Thomas Merton may have been the most influential American Catholic author of the 20th century, and some of his most spiritually formative years were spent at St. Bonaventure University. It seems only fitting that the scenic university in Cattaraugus County will host the 15th general meeting and conference for the International Thomas Merton Society from June 15-18.
"We're really excited about hosting this," said Sister Margaret Carney, OSF, STD, president emerita of St. Bonaventure University. "You can see the building he taught in, the building he lived in, the trails he walked on. You get a little closer to his life pre-monastery when you visit St. Bonaventure University."
Thomas Merton was a member of the St. Bonaventure University faculty in 1940 and 1941. The friars in residence at the time offered him significant direction and support in those years right before he went to Kentucky to become a Trappist monk. He went on to write more than 60 books and hundreds of poems touching upon everything from spirituality, to civil rights, to the nuclear arms race.
"The time he spent here at St. Bonaventure formed his foundational understanding of Catholic theology, and friar scholars took time to mentor him," said Sister Margaret, who noted that Merton was influential in life and was also an important voice after his death in 1968. "He was a voice of Catholic monastic spirituality, a voice of someone concerned about the Vietnam War and the beginnings of racial tensions in this country, a voice exploring what Eastern Monasticism has to teach us."
In December of 1941, he entered the Abbey of Gethsemani, a community of monks belonging to the Order of Cistercians of the Strict Observance (Trappists). Although there were certain times of the day devoted to silence, he lectured novices at the monastery. The monastery made allowances for the number of people who wanted to come and confer with him about theology, spiritual life or resistance to the war, according to Sister Margaret. "The paradox is, he was a voice out of a place of silence, and that voice captured the world's imagination about the riches of Christian spirituality. I think he made monastic life attractive in a culture that seemed to have nothing to do with these ancient practices."

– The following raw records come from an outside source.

Simulation summary

## CaO<sub>6</sub>PbTi<sub>2</sub> [P4/mmm], on the lattice of SrPbTi2O6
r2SCAN results
mean nearest-neighbor separation: 2.112 Å
average distance from the Ca site to its 12 nearest neighbors: 2.737 Å

## AgCu2Sn [R-3m], at 1.5 GPa
r2SCAN results
atomic volume: 15.6 A^3/atom

## O<sub>6</sub>SnSr<sub>2</sub>Ti [Pmm2]
r2SCAN results
enthalpy of formation: -2.98 eV atom⁻¹

## Cu<sub>2</sub>Li [P6/mmm]
rSCAN results
average DOS within approximately ±0.2 eV of the Fermi level: 0.278 states/eV per atom

## Br<sub>2</sub>CsHPb [P4/mmm]
LDA results
ρ: 5.446 g/cm³
mean nearest-neighbor separation: 2.795 Å
cell parameter a: 5.881 Å
unit-cell parameter c: 4.416 Å
average distance from the H site to its 2 nearest neighbors: 2.208 Å

## MgSe<sub>2</sub>Zn [R-3m], +2% uniaxial strain along [0001]
HSE06@PBE results
calculated bandgap energy: 1.01 eV

## AuAlTe2 [P3m1], -2.4% biaxial strain in the (0001) plane
PBEsol results
perpendicular strain ε<sub>⊥</sub> along the (0001) normal: 2.034 %

## CdSeTeZn [Pmm2], -2.4% biaxial strain in the (100) plane
PBEsol results
remark: without LO-TO splitting
highest phonon wavenumber at q = 0 (without LO–TO splitting): 199 cm⁻¹

## CoFe<sub>2</sub>Pt [P4/mmm]
AM05 results
remark: not the ground state
average DOS within approximately ±0.4 eV of the Fermi level: 1.211 states/eV per atom
maximum local spin moment: 2.599 Bohr magnetons

## NbMoN2 [P-6], on the lattice of HfMoN2
PBEsol results
mean nearest-neighbor separation: 2.064 Å
mean first-shell distance at the Nb site: 2.146 Å

## CdGa<sub>2</sub>S<sub>4</sub> (cadmium thiogallate) [Fd-3m], +2.4% uniaxial strain along [001], other dimensions held
r2SCAN results
electron band mass: 0.13 mₑ
expt.: unstrained CdGa2S4 (I-4): electron mass 0.21 m_e (single crystal, along c, 10 K, analysis of measured exciton spectra)

## MgCl2 [P42/mnm], -2% biaxial strain in the (001) plane
PBE results
direction-averaged hole mass m<sub>h</sub> (harmonic mean): 1.481 mₑ
energy relative to the unstrained structure: 3.446 meV atom⁻¹
direction-averaged in-plane stress σ<sub>ip</sub> (positive for tension): -1.246 GPa

## N<sub>5</sub>Ti<sub>3</sub>Zr<sub>2</sub> [R-3m]
PBE results
average DOS within approximately ±0.2 eV of the Fermi level: 0.410 states/eV per atom

## Bi2Sb4SeTe8 [Cm], +1.5% biaxial strain in the (100) plane
r2SCAN+D3(BJ) results
atomic volume: 33.4 A^3/atom

## Ba<sub>2</sub>LiO<sub>6</sub>Os [Fm-3m], +1.5% biaxial strain in the (111) plane
HSE06 results
total magnetic moment per atom: 0.10 μB per atom

## Mn<sub>2</sub>NiO<sub>6</sub>Sn [R3], +1.5% biaxial strain in the (0001) plane
MACE-MPA-0 (machine-learned potential) results
atomic volume: 11.2 A^3/atom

The four-day conference will include artistic events, lectures and discussion. Sister Margaret looks forward to having people from across the United States discover the university's library which has so much of Merton's correspondence and manuscripts. "We think that people closer to home may not realize that this extraordinarily influential voice of Catholicism spent significant time here. Anyone who's really interested in his work or his writing, it would pay them to come down and spend a couple of hours in our library."
This will mark the first time in decades that the International Thomas Merton Society is having its biennial conference at St. Bonaventure. Between 200 and 300 hundred people will attend, including scholars, teachers and enthusiasts. Registration is required and organizers are able to accept one-day registrations on a last minute basis.
"It's good for the university in that summer is a really lovely time on the campus and because our own student population is not there, it becomes a wonderful place for conferences on any kind of topic," said Sister Margaret. "We'd like more and more people to recognize that the university is capable of hosting. It also brings people who have not been to the campus to realize that we have a very significant collection of Merton material available."